Google parent Alphabet Inc would no longer use an intellectual property licensing scheme, known as the “Double Irish, Dutch sandwich,” which allowed it to delay paying US taxes, 2018 tax filings show.
A Google spokesman on Tuesday confirmed that it would scrap the licensing structure, saying this was in line with international rules and followed changes to US tax law in 2017.
Dutch filings, which were seen by reporters, showed that in 2018, Google moved 21.8 billion euros (US$24.5 billion) through its Dutch holding company to Bermuda, up from 19.9 billion euros in 2017.
Google said it would end the practice after last year.
“A date of termination of the company’s licensing activities has not yet been confirmed by senior leadership, however management expects that this termination will take place as of 31 December 2019 or during 2020,” the Dutch filing said.
“Consequently, the company’s turnover and associated expense base generated from licensing activities will discontinue as of this date,” the filing with the Dutch Chamber of Commerce added.
Google, like other multinationals that make use of international tax minimization strategies, has always said it pays all its taxes.

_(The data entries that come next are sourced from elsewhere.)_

| compound | functional | remark | unrelaxed interfacial separation energy per unit area [J m⁻²] |
|---|---|---|---|
| MgTa/amorphous ZrO2 interface | ML-DFT-r2SCAN | a learned potential made the glass | 2.1 |
| SnHf/amorphous Al2O3 interface | ML-DFT-r2SCAN | a learned potential made the glass | 1.0 |
| crystalline MoHf/amorphous ZrO2 interface | ML-DFT-r2SCAN | a learned potential made the glass | 4.1 |
| VSr/amorphous HfO2 interface | ML-DFT-r2SCAN | a learned potential made the glass | 2.6 |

Output of a DFT surrogate for materials that may not exist.

1. MoIr3/Ge(001) metal-semiconductor junction: ML-r2SCAN with HSE06 band edges (remark: this method failed a lab check) Schottky barrier height for electrons 0.58 eV
2. Hf2Ga3/3C-SiC(110) metal-semiconductor junction: ML-r2SCAN with HSE06 band edges (remark: this method failed a lab check) Schottky barrier height for electrons 0.56 eV
3. TiAl3/BAs(001) metal-semiconductor junction: ML-r2SCAN with HSE06 band edges (remark: this method failed a lab check) Schottky barrier height for electrons 1.09 eV
4. Ca5Ge3/AlN(0001) metal-semiconductor junction: ML-r2SCAN with HSE06 band edges (remark: this method failed a lab check) Schottky barrier height for electrons 2.04 eV
5. MgCu2/O-terminated diamond(001) metal-semiconductor junction: ML-r2SCAN with HSE06 band edges (remark: this method failed a lab check) Schottky barrier height for electrons 4.17 eV
6. Ag3Sn/CdZnTe2(001) metal-semiconductor junction: ML-r2SCAN with HSE06 band edges (remark: this method failed a lab check) Schottky barrier height for electrons 0.68 eV
7. BeCu on 6H-SiC(0001): ML-r2SCAN with HSE06 band edges (remark: this method failed a lab check) Schottky barrier height for electrons 1.10 eV
8. YPt2/4H-SiC(000-1) metal-semiconductor junction: ML-r2SCAN with HSE06 band edges (remark: this method failed a lab check) Schottky barrier height for electrons 1.08 eV
9. MgEr/F-terminated diamond(110) metal-semiconductor junction: ML-r2SCAN with HSE06 band edges (remark: this method failed a lab check; 4f levels left out) Schottky barrier height for electrons 0.89 eV
10. Sc2Sb/Si(110) metal-semiconductor junction, with interfacial Ga: ML-r2SCAN with HSE06 band edges (remark: this method failed a lab check) Schottky barrier height for electrons 0.35 eV
11. VPd2/Ga2AsSb(110) metal-semiconductor junction: ML-r2SCAN with HSE06 band edges (remark: this method failed a lab check) Schottky barrier height for electrons 0.17 eV
12. Sc2Sb/4H-SiC(0001) metal-semiconductor junction: ML-r2SCAN with HSE06 band edges (remark: this method failed a lab check) Schottky barrier height for electrons 1.10 eV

“We’re now simplifying our corporate structure and will license our IP [intellectual property] from the US, not Bermuda,” a spokesman said in a statement.
“Including all annual and one-time income taxes over the past 10 years, our global effective tax rate has been over 23 percent, with more than 80 percent of that tax due in the US,” he said.
For more than a decade, Dutch, Irish and US tax law allowed Google to enjoy an effective tax rate in the single digits on its non-US profits, about one-quarter the average tax rate in its overseas markets.
The subsidiary in the Netherlands was used to shift revenue from royalties earned outside the US to Google Ireland Holdings, an affiliate based in Bermuda, where companies pay no income tax.
The tax strategy was legal and allowed Google to avoid triggering US income taxes or European withholding taxes on the funds, which represent the bulk of its overseas profits.
Under pressure from the EU and the US, Ireland in 2014 decided to phase out the arrangement, ending Google’s Irish tax advantages this year.
The Tax Cuts and Jobs Act of US President Donald Trump administration, which came into effect in January 2018, ended the reason for US companies to hoard foreign profits offshore. Now profits that have been made and taxed abroad are not subject to taxation when returned to the US.